Humans tend to look for silver bullet solutions and so far, there really is not such a solution when it comes to zero-carbon energy. That's why we shouldn’t throw all of our money into one technology. My students will sometimes say, why are we not taking these billions of dollars from the Inflation Reduction Act and putting them all toward nuclear energy, for example. We will certainly need nuclear power as one of the zero-carbon technologies moving forward, but there are also downsides, such as cost and waste disposal. Nuclear power plants are very expensive, and we have not been able to build a high-level centralized nuclear waste repository in the United States.

It's the same with wind and solar energy. They're an important solution, but they're very land intensive. If we want to go to zero-carbon with just wind and solar (or wind, solar and geothermal), this infrastructure (plus transmission) will occupy somewhere between 14 and 16 million acres (about the area of West Virginia) of land plus perhaps some offshore space. Humans understandably object to changes to landscapes—and the view from their backyards.  

Each solution has its downsides. That's why we need a diversity or portfolio approaches.  

What do you foresee occurring in the legal space with new technologies? 

Some of the new zero- or negative-carbon technologies are going to require many laws and policies to change because we have not done them on a commercial scale before. That's particularly true for geologic carbon sequestration—storage of CO2 in rock formations underground. We don't have a fully developed legal regime for the subsurface of the earth. It's kind of the wild west. We have been using the subsurface for a very long time. There are hundreds of thousands of injection wells already for liquid waste, and almost a million active oil and gas wells. But we haven't been using the subsurface at the scale of carbon injection, where you can have carbon migrating underground hundreds of miles. That is a vast use of the subsurface, and it will require changes to land use, planning, underground property rights, and the statutes that address any risks underground.  

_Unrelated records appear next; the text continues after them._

According to PBEsol+DMFT, Ti2CuAl (P4/mmm, #123) has a calculated E_gap of 0.00 eV.
According to HSE06, MgPd2Zn3 (P6/mmm, #191) has a calculated E_gap of 0.00 eV.
At the evGW@r2SCAN level, Sc2InAl2N5 (R3m, #160) shows a calculated E_gap of 2.37 eV.
At the PBEsol+DMFT level, LaCoSi2 (Cmcm, #63) shows a calculated E_gap of 0.00 eV.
formula & space group & system & theory & electron-phonon coupling constant λ & electrons' mean free path at 300 K [nm] \\
\hline
TaNbMo & Imma & on the lattice of ZrNbMo & r2SCAN & 0.335 & 9.075 \\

First-principles data

Within rVV10, HgO (P3221) (+2.4% uniaxial strain along [0001], other dimensions held) is found to have an energy relative to the unstrained cell of 2.080 meV/atom and a uniaxial stress, positive in tension of 1.603 GPa.
Within optB88-vdW, Sr₂CN₂F₂ (P-3m1) (uniaxial strain ε = -0.5% along [1-100]) is found to have an energy relative to the unstrained cell of 0.091 meV/atom and a uniaxial stress, positive in tension of -0.355 GPa.
Within SevenNet-0+D3(BJ) (machine-learned potential), Sr2ZnTe2F2 (P-4m2) (+3.6% biaxial strain in the (100) plane) is found to have an energy relative to the unstrained cell of 13.30 meV/atom and a mean in-plane stress, positive in tension of 2.511 GPa.
Within PBEsol, CdMgSSe (R3m) ((0001) biaxial strain, ε = +1.5%) is found to have an energy relative to the unstrained cell of 3.207 meV/atom and a mean in-plane stress, positive in tension of 1.343 GPa.
Within PET-OMat-S (machine-learned potential), Au2AsPO8 (C2) (+3.6% uniaxial strain along [010], other dimensions held) (remark: doubtful: it relaxed to a cell whose proportions differ from the given one's by over 8%) is found to have an energy relative to the unstrained cell of 1.564 meV/atom and a uniaxial stress, positive in tension of 0.839 GPa.
ordered chalcopyrite ZnSnP₂ (uniaxial strain ε = -3% along [110]) was studied in PET-OMat-S (machine-learned potential), where its energy relative to the unstrained cell equals 7.109 meV/atom and its uniaxial stress, positive in tension equals -3.294 GPa.
Within PBEsol, AlSiP (P3m1) (-4.5% biaxial strain in the (0001) plane, other dimensions held) is found to have an energy relative to the unstrained cell of 61.68 meV/atom and a mean in-plane stress, positive in tension of -11.66 GPa.
Within MACE-MPA-0 (machine-learned potential), MoFe₃Si₂ (P4/mmm) (uniaxial strain ε = +0.8% along [001]) is found to have an energy relative to the unstrained cell of 0.558 meV/atom and a uniaxial stress, positive in tension of 2.021 GPa.
Tl3VO4 (Imm2) (-0.75% uniaxial strain along [100]) was studied in MACE-MPA-0 (machine-learned potential), where its energy relative to the unstrained cell equals 0.153 meV/atom and its uniaxial stress, positive in tension equals -0.297 GPa.
Ba₂LuPO₆ (Fm-3m) ((001) biaxial strain, ε = -0.8%) was studied in optPBE-vdW, where its energy relative to the unstrained cell equals 1.726 meV/atom and its mean in-plane stress, positive in tension equals -2.389 GPa.
K2HgSnSe4 (I-42m) (-1.5% biaxial strain in the (001) plane) was studied in PBEsol, where its energy relative to the unstrained cell equals 1.975 meV/atom and its mean in-plane stress, positive in tension equals -0.782 GPa.
Within r2SCAN, SrGeP2O8 (C2/m) (-1% uniaxial strain along [010]) is found to have an energy relative to the unstrained cell of 0.914 meV/atom and a uniaxial stress, positive in tension of -2.400 GPa.
Within r2SCAN, Cd₂ZnTe₃ (P3m1) ((0001) biaxial strain, ε = +1%) is found to have an energy relative to the unstrained cell of 1.558 meV/atom and a mean in-plane stress, positive in tension of 0.749 GPa.
Within r2SCAN, Cs₃NaMoWO₈ (P3m1) ((0001) biaxial strain, ε = -1%) is found to have an energy relative to the unstrained cell of 0.871 meV/atom and a mean in-plane stress, positive in tension of -0.689 GPa.
alpha-MgCl₂ (shear strain of +5.4% between the [1-100] and [11-20] directions) was studied in optPBE-vdW, where its energy relative to the unstrained cell equals 5.489 meV/atom and its shear stress equals 1.421 GPa.
Within PBEsol, HfZr2TiO8 (I-42m) (+2% biaxial strain in the (001) plane) is found to have an energy relative to the unstrained cell of 13.33 meV/atom and a mean in-plane stress, positive in tension of 9.570 GPa.
MgZrTeO₆ (P312) ((11-20) biaxial strain, ε = +2%) was studied in r2SCAN, where its energy relative to the unstrained cell equals 5.191 meV/atom and its mean in-plane stress, positive in tension equals 3.246 GPa.
CsZnTlF₄ (I4mm) (uniaxial strain ε = +3% along [001]) was studied in r2SCAN, where its energy relative to the unstrained cell equals 1.638 meV/atom and its uniaxial stress, positive in tension equals 0.919 GPa.
wurtzite InN (P63mc) (+3% uniaxial strain along [1-100], other dimensions held) was studied in PBEsol+D3, where its energy relative to the unstrained cell equals 8.374 meV/atom and its uniaxial stress, positive in tension equals 5.631 GPa.
SnGe (F-43m) (-2.25% biaxial strain in the (110) plane) was studied in GFN1-xTB (tight binding), where its energy relative to the unstrained cell equals 7.625 meV/atom and its mean in-plane stress, positive in tension equals -1.985 GPa.
Ga₄PAs₂Sb (I-4) (uniaxial strain ε = -1% along [110]) was studied in PBEsol, where its energy relative to the unstrained cell equals 0.802 meV/atom and its uniaxial stress, positive in tension equals -1.108 GPa.
In₂GaP₃ (I-4m2) ((001) biaxial strain, ε = -0.75%) was studied in PET-OMAD-S (machine-learned potential), where its energy relative to the unstrained cell equals 0.805 meV/atom and its mean in-plane stress, positive in tension equals -0.734 GPa.
GaAlB₂N₄ (Pm) ((010) biaxial strain, ε∥ = +3%, ε⊥ = 0) was studied in r2SCAN-L, where its energy relative to the unstrained cell equals 30.83 meV/atom and its mean in-plane stress, positive in tension equals 18.91 GPa.
Pb2Sn2SSe3 (Pmm2) (-0.75% uniaxial strain along [010]) was studied in r2SCAN, where its energy relative to the unstrained cell equals 0.646 meV/atom and its uniaxial stress, positive in tension equals -1.001 GPa.
Within r2SCAN, ZnCd₂Se₃ (P3m1) (uniaxial strain ε = -2% along [0001]) is found to have an energy relative to the unstrained cell of 2.414 meV/atom and a uniaxial stress, positive in tension of -1.426 GPa.
Within PBEsol, YSeO₃F (P2₁/m) (uniaxial strain ε = -1.5% along [100]) is found to have an energy relative to the unstrained cell of 1.879 meV/atom and a uniaxial stress, positive in tension of -2.419 GPa.
AlBP₂ (P-4m2) ((001) biaxial strain, ε = -1%) was studied in PBEsol, where its energy relative to the unstrained cell equals 2.152 meV/atom and its mean in-plane stress, positive in tension equals -2.179 GPa.
Y2ZrScP2 (Immm) (+1.6% biaxial strain in the (001) plane, other dimensions held) was studied in PET-OMAD-S (machine-learned potential), where its energy relative to the unstrained cell equals 7.023 meV/atom and its mean in-plane stress, positive in tension equals 3.336 GPa.
Within WC, BaZnO₂ (Cmcm) ((001) biaxial strain, ε = -0.5%) is found to have an energy relative to the unstrained cell of 0.589 meV/atom and a mean in-plane stress, positive in tension of -1.249 GPa.
Within MACE-MPA-0+D3(BJ) (machine-learned potential), ZrSn₂S₄Se₂ (P3m1) (uniaxial strain ε = -1.5% along [11-20]) is found to have an energy relative to the unstrained cell of 1.901 meV/atom and a uniaxial stress, positive in tension of -1.795 GPa.
Ba₂SrCaS₄ (P2/m) (uniaxial strain ε = +1.5% along [100]) was studied in r2SCAN, where its energy relative to the unstrained cell equals 1.343 meV/atom and its uniaxial stress, positive in tension equals 0.991 GPa.
Within PBEsol+U, ZnAl₂Se₄ (I-42m) ((110) biaxial strain, ε = -1%) is found to have an energy relative to the unstrained cell of 1.657 meV/atom and a mean in-plane stress, positive in tension of -1.081 GPa.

[HSE06 on r2SCAN geometries] a-InGaZnO4 (cooling rate 270 K/ps), O atom (bonded to 1 In, 1 Ga and 2 Zn; 2.39 Å from the defect) at interstitial H (charge -1; as H on metal; nearest metals Ga at 1.6 Å, Ga at 2.2 Å, In at 2.2 Å, Ga at 2.8 Å and Zn at 3.0 Å) (remark: such values missed their lab check; a learned potential made the glass; usually not the lowest form at this charge): quadrupole coupling C_Q of ¹⁷O = -2.44 MHz
[transition-state theory on optB88-vdW//r2SCAN+rVV10] bare (110) face of molybdenum, reaction MoO2Cl2 → MoO2Cl* + Cl* at a full inhibitor layer of benzotriazole (bound by benzotriazole → C6H5N3*; 2.0 per nm²), less one molecule per cell,, 1.54 nm² supercell, gas pressure 10 Pa (remark: not checked against measurements; an upper limit; with estimated vibrations): log10 of the net rate per site in s⁻¹, ignoring competing reactions (250 °C) = 4.2, log10 of the net rate per site in s⁻¹, ignoring competing reactions (400 °C) = 4.2, log10 of the net rate per site in s⁻¹, ignoring competing reactions (550 °C) = 4.1
[HSE06 ΔSCF on r2SCAN+rVV10 geometries] β-Si3N4(0001) (6.0 NH2/nm², 6.0 NH/nm²), surface N atom (bonded to 2 Si, and to Hf of the adsorbate; 1.5 Å below the adsorbate-free surface's top heavy atom) beside the adsorbed product of the step N-HfCl3* + NH3 → N-HfCl2(NH2)* + HCl (earlier: HfCl4 binds at N-H and loses Cl as HCl), adsorption density 0.67 nm⁻² (remark: its lab check passed, but had no case like this; the product may have lower forms): core-level N 1s binding energy (from the vacuum level of the adsorbate-free surface, calibrated to one measured line) = 399.82 eV, core-level N 1s binding-energy shift (relative to the substrate's own line) = -0.62 eV
[HSE06 on r2SCAN+rVV10 geometries] 5-layer WSe2 with AbA BcB AbA CaC AbA stacking, registry given bottom first, anions in caps (remark: not checked against measurements): theoretical band gap = 1.63 eV
[RPBE + harmonic transition-state theory on rescaled rev-vdW-DF2 geometries and vibrations] outward diffusion of N at the Ru(0001) surface, 1.7 N atoms/nm², from its most stable site up to 2.15 Å deep to that on the surface: log10 of the rate constant in s⁻¹ (200 °C) = 7.8, log10 of the rate constant in s⁻¹ (300 °C) = 8.7, log10 of the rate constant in s⁻¹ (400 °C) = 9.4
[rev-vdW-DF2//r2SCAN+rVV10] bare α-Al2O3(0001), etch step (*F)2(*O)3AlF → the surface without it + AlF3(g) (AlF3 leaving; once the site has reacted with 3 HF), 1.37 nm² cell (remark: not checked against measurements; it's only for a move to another site; the saddle may be that of another motion): activation barrier = 3.56 eV
[r²SCAN] near-interface O vacancy in Si2N2O/Si(001), interface 2, depth 1.8 Å into a-Si2N2O, 2 silicon neighbors (remark: one site in one model; a lower state of another sort isn't counted; the same calculation in HSE06 missed its lab check): effective correlation energy U (charge +1) = 0.71 eV
[rev-vdW-DF2] nickel atom replacing molybdenum in a free-standing 2H-MoSe2 monolayer (remark: not checked against measurements): formation energy when neutral (from fcc Ni and bcc Mo) = 3.72 eV
[PBEsol ΔSCF on r2SCAN geometries] anatase TiO2 (I4_1/amd), Al atom occupying a Ti lattice site (Al_Ti), charge -1, atom: O with 2 Ti at 1.90 Å and 1 Al at 1.92 Å, 1.9 Å from the defect (remark: such values missed their lab check): core-level O 1s binding-energy shift (relative to the perfect crystal) = -0.10 eV
[LDA on r2SCAN+rVV10 geometries] Sr substituting for Hf paired with an O vacancy at the 180° domain wall on (010) in polar orthorhombic (Pca2₁) HfO2, wall: tetragonal pattern retained and polar layers in register, charge: 0, defect positions: (0, 0, 0) and (0.25, -0.25, -0.25) in nonpolar parent cell, site: O (CN 3), wall area per complex: 53 Å² (remark: not checked against measurements; the defect's form is only metastable; the defect changes its form as the wall passes): size of its energy difference between the two domains = 0.369 eV
[optB88-vdW//r2SCAN+rVV10] bare (110) face of tungsten, reaction HfCp(NMe2)3 → C11H22HfN3* + H* (by C-H scission; HfCp(NMe2)3 = (cyclopentadienyl)tris(dimethylamido)hafnium) at a full inhibitor layer of 1,2,4-triazole (bound by triazole → C2H3N3*; 2.7 per nm²), less one molecule per cell,, slab cell with a surface area of 1.48 nm² (remark: not checked against measurements): transition-state energy (relative to the separated reactants) = -1.58 eV, activation barrier (from the adsorbed state) = 0.50 eV, shift of the transition-state energy by the inhibitor (inhibited less uninhibited surface, each at its best site) = 0.94 eV, reaction energy (from the separated reactants to the adsorbed products) = -2.82 eV
[rev-vdW-DF2] BH adsorbed on Co(0001), lateral cell area: 0.85 nm²: work function (21.2 per nm²) = 4.91 eV, mean Bader charge per adsorbate (21.2 per nm²) = 0.07 e, work function (23.5 per nm²) = 4.56 eV, mean Bader charge per adsorbate (23.5 per nm²) = 0.01 e
[PBE0-D3(BJ)] gas-phase reaction AlH2Br → AlHBr + H (remark: not checked against measurements): reaction enthalpy at 298 K = 327.4 kJ/mol, reaction entropy at 298 K and 1 bar = 120 J/(mol K)
[ωB97M-V//ωB97X-D3(BJ)] bond cleavage in isolated SiCl(OH)2⁻ giving SiCl(OH)⁻ + OH (remark: not checked against measurements): dissociation energy at 0 K = 5.09 eV
[r2SCAN+rVV10] bare monoclinic ZrO2(-111), F atom (in ClF; bonded to Cl, and to Zr of the surface) of reacted ClF3 (split into ClF (on O and Zr) and 2 × F (on Zr)), coverage 0.75 per nm² (remark: other products may be lower): bond length F-Cl = 1.73 Å, bond length F-Zr (to the surface) = 2.54 Å, height above the adsorbate-free surface's top heavy atom = 1.3 Å
[rev-vdW-DF2] Al(C2H5)F* → AlF* + C2H5* on the Al-terminated γ-TiAl (110) surface: Al-C distance in the transition state (breaking bond) = 2.67 Å, magnitude of the transition state's imaginary frequency (rigid slab) = 48 cm-1, net Bader charge on the adsorbate in the transition state = -0.94 e, zero-point correction to the forward barrier = -0.02 eV
[ωB97M-V//ωB97X-D3(BJ)] removal of one neutral oxygen atom from gaseous WOCl4(OH2)⁻ to leave WCl4(OH2)⁻ (remark: not checked against measurements): dissociation energy at 0 K = 7.09 eV
[HSE06-D3(BJ)//r2SCAN+rVV10] α-cristobalite SiO2(101) with 4.9 single silanols per nm², reaction O-SiMe2(NMe2)* + O3 → O-SiMe(NMe2)(CH2-OOOH)* (oxidant's insertion; following O-H* + SiMe2(NMe2)2 → O-SiMe2(NMe2)* + HNMe2; the grafted Si is bonded to one O of the surface), 1.63 nm² cell (remark: not checked against measurements; one determinant describes ozone poorly): transition-state energy (relative to the separated reactants) = 0.62 eV, reverse barrier = 2.34 eV
[ωB97X-D3(BJ)] gaseous CoCl(OH), name: chloro(hydroxo)cobalt: Co-Cl distance = 2.105 Å, Co-O distance = 1.744 Å, Cl-Co-O angle = 173 degrees
[ωB97M-V/SMD//B3LYP-D4] the aqueous cleavage of the Si-Ge bond of SiH2F-GeH3 (a cluster model of SiGe) by HF2⁻, 3 further explicit waters, etchant at 1 mol/L, associative path (remark: this method missed its lab check): electronic energy of the reactant complex relative to the separated reactants = -29.2 kJ/mol, electronic energy of the first intermediate relative to the separated reactants (adduct) = -51.2 kJ/mol, electronic energy of the second transition state relative to the separated reactants (Si-Ge breaks) = -6.5 kJ/mol, electronic energy of the second intermediate relative to the separated reactants (with the bond broken and a new group on the center) = -13.7 kJ/mol, electronic energy of the third transition state relative to the separated reactants (Si-F forms and H transfer) = -13.3 kJ/mol, electronic energy of the third intermediate relative to the separated reactants (with the bond broken and a new group on the center) = -41.3 kJ/mol
[HSE06] LaRhIn (P-62m), after r2SCAN structural relaxation: ballistic conductance per area (across the (0001) plane) = 0.506 ×10¹⁵ S/m², ballistic conductance per area (across the (10-10) plane) = 0.334 ×10¹⁵ S/m², ballistic conductance per area (across the (11-20) plane) = 0.337 ×10¹⁵ S/m², ballistic conductance per area (across the (10-11) plane) = 0.493 ×10¹⁵ S/m²
[vdW-DF2] H2O adsorbed on TiN(111), with a full layer of O in the places of the next N, coverage 1.08 per nm², intact (remark: not checked against measurements; the slab relaxes otherwise than in r2SCAN+rVV10; an idealized termination): adsorption energy (negative if bound) = -0.65 eV
[HSE06 on r2SCAN+rVV10 geometries] antipolar orthorhombic (Pbca) Hf0.5Zr0.5O2 with Co on 9.38% of the cation sites and compensating vacancies on 4.69% of the O sites, stress-free, one quasi-random Zr15Hf14Co3O61 cell (remark: not checked against measurements): highest filled level relative to the polar Pca21 phase's (aligned at the anions) = -0.16 eV, lowest empty level relative to the polar Pca21 phase's (aligned at the anions) = 0.32 eV
[ωB97M-V//ωB97X-D3(BJ)] gaseous MoCp2H⁻, anion of: bis(cyclopentadienyl)hydridomolybdenum: ground-state spin multiplicity = 1
[DD-r2SCAN + one-dimensional multiphonon theory with HSE06 coupling] alpha-GaN, Si atom occupying a N lattice site (Si_N), total spin moment of 2 μB in the +1 charge state and 1 μB in the 0 charge state (remark: one charge is never the lowest (negative U); the same atoms are lower as another defect; from an extrapolated curve; such values missed their lab check badly, and real capture can be far faster): direct multiphonon capture cross-section at 300 K (hole capture at charge 0) = 3.8e-18 cm²
[ωB97M-V//ωB97X-D3(BJ)] gas-phase electron-impact dissociative ionization e + CoHCl → CoH⁺ + Cl + 2e (remark: not checked against measurements): thermochemical threshold energy at 0 K = 12.00 eV
[LAK on r2SCAN geometries] Be-doped InAs (F-43m, 6.25% of In sites substituted, 1.1×10²¹ cm⁻³), non-SOC calculation, ordered array of charge-neutral dopants, undoped r2SCAN+rVV10 cell parameters (remark: not checked against measurements): shift of the valence band edge on doping (aligned at the host's cores) = 0.070 eV, spectral weight kept by the valence band edge = 96 %, share of the valence band edge on Be = 0.8 %, shift of the conduction band edge on doping (aligned at the host's cores) = 0.100 eV, spectral weight kept by the conduction band edge = 100 %, share of the conduction band edge on Be = 2.1 %
[transition-state theory with Eckart tunneling on PBE0-D3(BJ)//ωB97X-D3(BJ)] reaction CrO2Cl2(g) + Si2H6(g) → CrO2(SiH3)Cl(g) + SiH3Cl(g) (remark: not checked against measurements): log10 of the rate constant in cm³ molecule⁻¹ s⁻¹ (100 °C, high-pressure limit) = -34.0, log10 of the rate constant in cm³ molecule⁻¹ s⁻¹ (200 °C, high-pressure limit) = -29.9, log10 of the rate constant in cm³ molecule⁻¹ s⁻¹ (300 °C, high-pressure limit) = -27.2, log10 of the rate constant in cm³ molecule⁻¹ s⁻¹ (400 °C, high-pressure limit) = -25.3
[PBE0-D3(BJ)//ωB97X-D3(BJ)] gas-phase ion-pair formation e⁻ + AsH2(OSiMe3) → AsH2⁻ + OSiMe3⁺ (rearranged) + e⁻ (remark: not checked against measurements): thermochemical threshold energy at 0 K = 8.17 eV
[harmonic transition-state theory on r2SCAN+rVV10//rev-vdW-DF2] SiO* → O* + Si* on Al/Ni-terminated NiAl(110) (remark: the same calculation in rev-vdW-DF2 missed its lab check on barriers): log10 of the forward rate constant in s⁻¹ (200 °C) = 6.5, log10 of the forward rate constant in s⁻¹ (300 °C) = 7.6, log10 of the forward rate constant in s⁻¹ (400 °C) = 8.3, log10 of the backward rate constant in s⁻¹ (300 °C, per site at unit coverages) = 8.9, log10 of the reaction probability per collision from the gas (300 °C) = 0.0
[PBEsol ΔSCF on r2SCAN+rVV10 geometries] amorphous HfO2 with 6.7 OH groups/nm², C atom (bonded to H, O and 2 C) of intact adsorbed AlMe2(OiPr), adsorption density 0.84 nm⁻² (remark: not checked against measurements; one small patch, and a learned potential made the glass): core-level C 1s binding-energy shift (relative to C bonded to H, O and 2 C in gaseous AlMe2(OiPr)) = -1.19 eV
[CCSD(T)//ωB97X-D3(BJ)] gas-phase reaction between BCl3 and SiF2 yielding the insertion product BCl2SiClF2: reaction enthalpy at 298 K = -141.9 kJ/mol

Underground CO2 Sequestration: CO2 injected into wells into porous rock layers below overlying caprock forms trapped disconnected blobs, or mineralizes. Penn State Institutes of Energy and the Environment
Carbon dioxide (CO2) injected into wells into porous rock layers thousands of feet below ground forms trapped, liquified blobs or mineralizes. Site selection is an important challenge in both scenarios. Learn more about the role of porous materials in the energy transition.

Does the structure of government in the U.S. complicate energy development? 

Right now, the assumption is that we're going to be doubling or tripling the amount of transmission lines in the United States, building millions of new acres of solar (and some wind) farms, and injecting carbon into huge storage fields, which are massive endeavors. However, these activities are largely regulated on a state-by-state or even local government basis, which means that states or municipalities can—and often do—just block them. There will need to be some cooperative federal-state regime for siting or locating these transmission lines, with adequate voice for state and local concerns. A similar regime might be needed for carbon storage. For renewable energy siting, state-local regimes that prevent full local bans on renewable energy might be needed. Congress has taken very small steps toward federal control over transmission line siting. But there's not really a feasible policy solution in place yet.  

The federalist system in the United States—which gives states and local governments most control over the location of energy resources and transmission—is a major challenge to energy development. It's also important, though, because it has allowed for important zero-carbon innovations. Most of the zero-carbon efforts that have occurred in the United States until the last few years have been led by state and local governments. The federalist system has value, but it's messy and complex. We need to consider how we can arrange all of these messy actors and move them forward toward a national mission.